Australian Psychological Society / Wiley
School of Arts and Humanities
Psychologists find it difficult to balance their clients' and society's interests when these interests differ from each other, such as when their clients pose a risk of harm to others. Society's increasing preoccupation with harm makes their task even more difficult. The first aim with this article is to determine the reactions of those who make, enforce, and use law to address society's concerns and how they impact on psychologists. The second aim is to propose how the profession can assist psychologists deal with the competing demands prompted by these reactions.
A legal-ethical analysis was used to identify the reaction of governments, the judiciary, and investigators, followed by a proposal setting out how the profession could assist psychologists respond to the reaction of these entities.

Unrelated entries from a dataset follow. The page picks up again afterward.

Estimates, from a fitted model

Each compound, then its ML-estimated elastic constant C44 [GPa]
F$_2$ | 1.66
Ta2CrAl | 87
O$_7$Sc$_2$Ti$_2$ | 91
N$_5$RhSi$_3$ | 153
Tb$_{0.98}$La$_{0.02}$ | 21.3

Neural-network predictions for possibly hypothetical materials

Calculations on a neutral V_Sc center in Sc₄MgRu₅ (No. 123) (Sc-rich) with ML-DFT-r2SCAN yield a formation energy of 4.22 eV.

Properties predicted by machine learning for possibly hypothetical materials

Task: estimate the ML model of a learned potential result for a-SbSeS (atomic ratio Sb:Se:S = 43:29:28).
Answer: density 4.7 g/cm³

Q: What does ML-r2SCAN meta-GGA give for Te as a dilute alloying solute in Au [No. 225]?
A: The heat of solution from its element is 0.9 eV.

Task: estimate the ML-r²SCAN+rVV10 result for a-Si<sub>18.5</sub>B<sub>14.5</sub>Al<sub>3.3</sub>O<sub>63.7</sub> (remark: a learned potential made the glass).
Answer: Young's modulus 47 GPa

Task: estimate the ML-r2SCAN meta-GGA result for a-NiPSe (atomic ratio Ni:P:Se = 62:25:13) (remark: a learned potential made the glass; the modulus is about 15% above a fully relaxed glass's).
Answer: Young's modulus 91 GPa

Q: What does ML-r2SCAN meta-GGA give for La<sub>4</sub>Pd<sub>3</sub>Ga [No. 25]?
A: The plasma frequency is 3.2 eV.

Q: What does ML-r²SCAN+rVV10 with HSE06 band edges give for P213 RuSi(100) on Cm ScAl3N4(010) [wurtzite (11-20)]?
A: The valence offset (film less substrate) is 2.4 eV.

Q: What does ML-r2SCAN meta-GGA give for the (10-1) surface plane of Sc<sub>2</sub>SnO<sub>5</sub> [No. 15] (from the bulk band edges)?
A: The ionization energy is 7.4 eV.

Q: What does ML-HSE06 hybrid DFT give for Gd<sub>2</sub>Cd<sub>3</sub>P<sub>10</sub> [No. 148]?
A: The predicted band gap is 1.4 eV.

Task: estimate the ML-r²SCAN+rVV10 with HSE06 band edges result for P on Si's site in SiSe2 [Fdd2] (in the growth that favours it most) (remark: further charges may be stable).
Answer: formation energy with Fermi level in mid gap 0.9 eV

Task: estimate the ML-r2SCAN meta-GGA result for Ti3Re on amorphous ZrO2 (remark: a learned potential made the glass; this method failed a lab check).
Answer: effective work function 3.7 eV

Task: estimate the ML-HSE06 hybrid DFT result for RbVF6 [P-31c].
Answer: electronic permittivity 2.2

Task: estimate the ML-r2SCAN meta-GGA result for the (110) surface plane of KAu<sub>3</sub>O<sub>4</sub> [No. 65].
Answer: surface energy 0.4 J/m²

Task: estimate the ML-r²SCAN+U result for Cr<sub>5</sub>Fe<sub>2</sub>Co<sub>3</sub>O<sub>15</sub> [No. 15].
Answer: electron effective mass 14 electron masses

Q: What does ML-r²SCAN+rVV10 with HSE06 band edges give for the Re(0001)/LiF(110) interface?
A: The electron barrier is 6.0 eV.

Task: estimate the ML-r²SCAN+U result for CsV<sub>4</sub>Se<sub>8</sub>O<sub>24</sub>Cl [No. 79].
Answer: predicted band gap 1.7 eV

Task: estimate the ML-r²SCAN with HSE06 band edges result for VB/α-Ga<sub>2</sub>O<sub>3</sub>(11-20) (remark: this method failed a lab check).
Answer: electron barrier 0.2 eV

Task: estimate the ML model of a dielectric-dependent hybrid + SOC result for the CaZrO<sub>3</sub>–Sr<sub>0.5</sub>Ca<sub>0.5</sub>Zr<sub>0.75</sub>Ti<sub>0.25</sub>O<sub>3</sub> heterointerface (substrate: AgTaO<sub>3</sub>(001)) (remark: this method failed a lab check).
Answer: hole barrier from the first layer into the second -0.1 eV

Task: estimate the ML-r2SCAN meta-GGA result for crystalline PdRe in contact with amorphous HfO<sub>2</sub> (remark: a learned potential made the glass; this method failed a lab check).
Answer: effective work function 4.6 eV

Q: What does ML-r²SCAN+rVV10 give for the (11-26) surface of Ag3CdF6 [R3]?
A: The surface energy is 0.5 J/m².

Q: What does ML-r2SCAN meta-GGA give for K<sub>3</sub>RuH<sub>7</sub> [No. 14]?
A: The electron effective mass is 1.0 electron masses.

Task: estimate the ML-r2SCAN meta-GGA result for La2TiAs2S2 [I-4].
Answer: formation energy -1.8 eV per atom

Task: estimate the ML-r2SCAN meta-GGA result for Li<sub>3</sub>Sc<sub>3</sub>HfSe<sub>8</sub> [No. 166].
Answer: hole mass 0.6 m_e

Task: estimate the ML-HSE06 hybrid DFT result for an Al<sub>Zn</sub> center in stannite-type Ag<sub>2</sub>ZnSnS<sub>4</sub> (remark: further charges may be stable).
Answer: transition level above valence band (+1/0) 1.3 eV

Q: What does ML-r2SCAN meta-GGA give for LaMg5Ag4 [P4/mmm]?
A: The formation energy is -0.2 eV per atom.

Q: What does ML-r2SCAN meta-GGA give for a neutral V<sub>S</sub> center in PbSc<sub>4</sub>Zr<sub>2</sub>S<sub>12</sub> [No. 12] (in the sulfur-rich limit)?
A: The formation energy is 1.1 eV.

Task: estimate the ML-r²SCAN+rVV10 result for KCuThSeTe<sub>2</sub> [No. 63].
Answer: electron effective mass 0.8 electron masses

Task: estimate the ML-r²SCAN+rVV10 result for Sr<sub>6</sub>Sb<sub>2</sub>O<sub>11</sub> [No. 1].
Answer: static dielectric constant 13

Task: estimate the ML-r2SCAN meta-GGA result for Cs5Ta6TlGaO15F9 [Pm].
Answer: static dielectric constant 25

Task: estimate the ML-r2SCAN meta-GGA result for the (110) surface plane of RbCr<sub>3</sub>O<sub>8</sub> [No. 12].
Answer: surface energy 0.4 J/m²

Q: What does ML-r2SCAN meta-GGA give for ZrW<sub>6</sub>Ge<sub>5</sub> [No. 11]?
A: The plasma frequency is 2.7 eV.

Q: What does ML-HSE06 hybrid DFT give for ZnGe2VO6 [P21/c]?
A: The formation energy is -1.8 eV per atom.

Task: estimate the ML model of a learned potential result for a-GeSiS (atomic ratio Ge:Si:S = 16:33:51).
Answer: density 2.2 g/cm³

# A fitted model's guesses for real and hypothetical materials (not first-principles results)

the Ba-Cu-In compound BaCuIn6 (P4/mmm) was studied in ML-r²SCAN, where its plasma frequency equals 4.76 eV.

Within ML-r²SCAN, strontium chromium nickel phosphide (Sr2CrNi7P4) (P-62m) is found to have a plasma frequency of 2.28 eV.

Within ML-r²SCAN, the Sr-Mg-Sn-Pd compound Sr4Mg3Sn6Pd7 (I4mm) is found to have a plasma frequency of 4.08 eV.

Within ML-r²SCAN, the La-Y-V-Bi compound La10Y5V3Bi12 (Pm) is found to have a plasma frequency of 1.30 eV.

Within ML-r²SCAN, the Pd-Ag-Zn compound Pd3AgZn4 (Pmmm) is found to have a plasma frequency of 7.20 eV.

the Sr-La-Al compound SrLaAl4 (F-43m) was studied in ML-r²SCAN, where its plasma frequency equals 4.01 eV.

Within ML-r²SCAN, Y5TeS4 (Immm) is found to have a plasma frequency of 5.20 eV.

yttrium tin tantalum nitride (YSn2TaN4) (P-3m1) was studied in ML-r²SCAN+rVV10, where its plasma frequency equals 4.08 eV.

Neural-network predictions for known or invented materials.

[ML-r²SCAN+rVV10] NpO2Br (space group Cmcm): hole effective mass = 6 m0
[ML-r2SCAN meta-GGA] K3Er2MnH11 (space group P-3c1): hole effective mass = 17 m0
[ML-r²SCAN+rVV10] P2Te2Se (space group R-3m): hole effective mass = 0.28 m0
[ML-r²SCAN+rVV10] KSrHgBi (space group F-43m): hole effective mass = 0.28 m0
[ML-r²SCAN+rVV10] C6H16N6O6 (space group P21/c): hole effective mass = 10 m0
[ML-r²SCAN+U] Ba3Mn2O6 (space group R-3c): hole effective mass = 6 m0
[ML-r2SCAN meta-GGA] AuFeSeO6 (space group C2): hole effective mass = 3 m0
[ML-r2SCAN meta-GGA] CaTi2F10 (space group C2): hole effective mass = 20 m0
[ML-r²SCAN+U] CaCu4B2O9 (space group C2/m): hole effective mass = 4 m0
[ML-r2SCAN meta-GGA] K3Zr12In2N19 (space group P-4): hole effective mass = 1.5 m0
[ML-r²SCAN+rVV10] BaZn4BiPSe8 (space group P21/c): hole effective mass = 1.5 m0
[ML-r²SCAN+U] MnMoO4 (space group C2/c): hole effective mass = 3 m0
[ML-r²SCAN+U] NiP3O8 (space group C2): hole effective mass = 10 m0
[ML-r2SCAN meta-GGA] NbBr2Cl2 (space group Immm): hole effective mass = 12 m0
[ML-r²SCAN+rVV10] C28H46Ru (space group P-1): hole effective mass = 27 m0
[ML-r²SCAN+U] InV2O6 (space group C2): hole effective mass = 7 m0
[ML-r2SCAN meta-GGA] Ba3BRhO6 (space group I212121): hole effective mass = 7 m0
[ML-r2SCAN meta-GGA] CoSnTe (space group P21/c): hole effective mass = 0.4 m0
[ML-r2SCAN meta-GGA] Ni2PtO4 (space group Imma): hole effective mass = 2.0 m0
[ML-r²SCAN, averaged at 300 K, over all directions] CaSeO3 (space group P21/m): average hole effective mass = 2.0 m0
[ML-r²SCAN+U+rVV10] FrCs2Mo9I9F12 (space group R-3m): hole effective mass = 5 m0
[ML-r²SCAN+rVV10] AsOCl (space group P3): hole effective mass = 2.1 m0
[ML-r²SCAN+rVV10] K12Sc3At3S5O4 (space group P4/nmm): hole effective mass = 2.6 m0
[ML-r²SCAN+rVV10] Cu2MnHfS4 (space group P21/m): hole effective mass = 1.2 m0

* Cu, dilute limit of Ni doping: ML-r2SCAN solution enthalpy referenced to the pure solute element 0.08 eV
* Zr (P63/mmc), dilute Co solute: ML-r2SCAN solution enthalpy referenced to the pure solute element 1.00 eV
Output of a DFT surrogate (not calculations).

| Compound | Symmetry | System | Functional | Remark | Ionisation energy [eV] |
|---|---|---|---|---|---|
| Sr2SiSe2S2(110) surface | Ama2 | from the bulk band edges | ML-HSE06 | - | 6.70 |
| Cu2CdSnTe3Se | Cm | (510) surface, from the bulk band edges | ML-r2SCAN | - | 5.00 |
| Hg2Cd8Y15Rb3Te52(11-1) surface | P2_1/m | from the bulk band edges | ML-HSE06 | - | 5.07 |
| zinc telluride(100) surface | - | from the bulk band edges | ML-HSE06 | - | 5.41 |
| strontium calcium sulfide Sr4CaS5 | R-3m | (10-14) surface, from the bulk band edges | ML-r²SCAN+rVV10 | - | 4.87 |
| Na2Sr2MoO6 | C2/m | (010) surface, from the bulk band edges | ML-HSE06 | - | 5.18 |
| Nd2Mn2O3Se2 | I4/mmm | (114) surface, from the bulk band edges | ML-r2SCAN | 4f levels left out | 4.02 |
| Ba3Ca4Se7 | Immm | (107) surface, from the bulk band edges | ML-r2SCAN | - | 4.58 |
| scandium tungsten oxide Sc6WO12 | R-3 | (11-20) surface, from the bulk band edges | ML-r2SCAN | - | 5.13 |
| calcium lanthanum thorium nitride CaLa2ThN4 | I4/mmm | (001) surface, from the bulk band edges | ML-r2SCAN | - | 2.58 |
| Sr4Sb2O(001) surface | I4/mmm | from the bulk band edges | ML-HSE06 | - | 3.94 |
| sodium silver fluoride NaAgF4 | I4/mcm | (112) surface, from the bulk band edges | ML-HSE06 | - | 10.46 |
| Li2AsO4(211) surface | P4_122 | from the bulk band edges | ML-r2SCAN | - | 7.15 |
| calcium iridium fluoride CaIrF6 | R-3 | (10-11) surface, from the bulk band edges | ML-HSE06 | - | 8.27 |
| cesium sodium nitride Cs3Na2N15 | Pmna | (010) surface, from the bulk band edges | ML-r2SCAN | - | 4.92 |
| barium cerium telluride Ba3CeTe7 | Imm2 | (010) surface, from the bulk band edges | ML-r²SCAN+rVV10 | - | 4.74 |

Estimates, from a fitted model

# ML-estimated Debye temperature [kelvin]
Eu0.54La0.46FeAs2, 273
DyHfSb, 217
ReMoSb, 296
Rb2As3, 163
Rh2Hf, 297
PrPt2C2, 276
Al10Sr2O17, 577
Si2.2Mo5P0.8 (I4/mcm, tetragonal), 447
Fe3Sr2P2O2 (I4/mmm, tetragonal), 363
TiRhSb, 332
Sr2YCu4O8, 388
P63/mmc TiCrCoC, 581
Ce4Sb6Ru7, 259
Cu0.45Ni0.55, 406
MgBV4O8, 617
TmNi1.26Fe0.74P2, 415
VFe0.42Ru0.63Sb (F-43m, cubic), 301
Cr2LuLiO8, 380
CeCPd3, 225
Fe0.94Ga0.06, 443
W5SnGe2, 321
Cu2BaGeTe2O2, 215
TaOs1.5Ir0.5B2, 359
V11S, 425
Pt5GeB2, 223
AlTaGe, 362
Ni2Ca3Si7, 482
Bi2La8O15, 332
Zn2O, 291
SiNb5Pb2, 300
Pb1.5Bi0.5Pd, 157
Pr0.98Sb0.324As0.486Te1.21, 227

crystal, symmetry, method, m_e* along c [m_0]
Ba3P8Pt3Se6S20, "Pca21, no. 29", ML-r²SCAN+rVV10, 1.1
TlGd(PO4)2, "I-4m2, no. 119", ML-r²SCAN, 0.6
cesium silver chloride Cs3AgCl4, "Pmn21, no. 31", ML-r²SCAN, 0.5
Cs2Ge4O9, "Pca21, no. 29", ML-r²SCAN, 0.4
Cs2USe3, I-4m2, ML-r²SCAN+rVV10, 7
rubidium calcium cadmium chloride Rb2CaCdCl6, "R-3m, no. 166", ML-r²SCAN+rVV10, 0.6
LaCdGeBr, "R-3m, no. 166", ML-r²SCAN+rVV10, 2.4
platinum chromium chloride PtCr7Cl12, "R-3, no. 148", ML-r²SCAN, 7
RbBC9N3Cl5, "P21/c, no. 14", ML-r²SCAN, 4
SnAs2S6, "R3, no. 146", ML-r²SCAN+rVV10, 0.7
magnesium vanadium bromide Mg3VBr8, "R-3m, no. 166", ML-r²SCAN+U+rVV10, 5
FrSbCl6, "C2/c, no. 15", ML-r²SCAN+rVV10, 1.6
calcium beryllium antimonide CaBe2Sb2, "P-3m1, no. 164", ML-r²SCAN, 1.0
NaGaPoS, "I212121, no. 24", ML-r²SCAN+rVV10, 0.21
actinium silver zirconium selenide Ac3Ag3ZrSe8, "R-3m, no. 166", ML-r²SCAN+rVV10, 1.9
Tl2SnP2S6, "P-3, no. 147", ML-r²SCAN+rVV10, 0.6
orthorhombic Ag8SiS6, -, ML-r²SCAN, 0.22
KRb2TlGa2F10, "R-3, no. 148", ML-r²SCAN, 1.3
Hf2PSN, "I-4, no. 82", ML-r²SCAN, 0.9
Sr2ZrTiAs2Se10, "P3m1, no. 156", ML-r²SCAN, 3
silver scandium aluminum sulfide Ag2ScAlS4, "I-42m, no. 121", ML-r²SCAN, 1.3
potassium zirconium manganese fluoride KZrMn3F11, "C222, no. 21", ML-r²SCAN+U, 2.3
ZnAlAsS, "R3m, no. 160", ML-r²SCAN, 0.22
CaGeTe2, "P4/mmm, no. 123", ML-r²SCAN+rVV10, 0.4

Estimates, from a fitted model

ML-estimated heat conductivity [W/(m K)]
Cd₀.₇₆Be₀.₂₄Se, 2.5
Nb2Fe3AgPd2O14, 2.9
PtNiSb, 21
NdAg₀.₀₈₄₈Cu₀.₉₇₅₂As₂, 14
In1 Sb1 Zr1, 15
Ag3 Sb1 Se4, 0.43
orthorhombic SnSe₀.₈O₀.₂ (Pnma), 1.0
Cd5 Ge6 Si1 Y6, 4.8
Ge2 Se7 Sr3, 0.9
Gd₀.₇Tm₀.₃N, 5.5
As11 Na3, 1.4
SrCS3, 1.0
orthorhombic Y₀.₀₃Sc₀.₉₇LaO₃ (Pnma), 4.1
Eu2 Ge2 O7, 4.4
Cu2 S2 Sr1, 1.6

Society sets high privacy standards, but has paradoxically simultaneously been weakening its protection of aspects of individuals' privacy. Governments, the judiciary, and investigators for instance expect psychologists to play a more active role in protecting individuals, property, and the public from harm. This makes it difficult for psychologists to determine how to balance their clients' and society's interests while maintaining their trust. The situation requires the profession to help psychologists manage these challenges.
The profession and psychologists run the risks of losing the trust of society and/or the public or sections thereof if they do not find the appropriate balance between these societal expectations and their clients' autonomy and privacy. The profession can and should assist psychologists manage this challenge.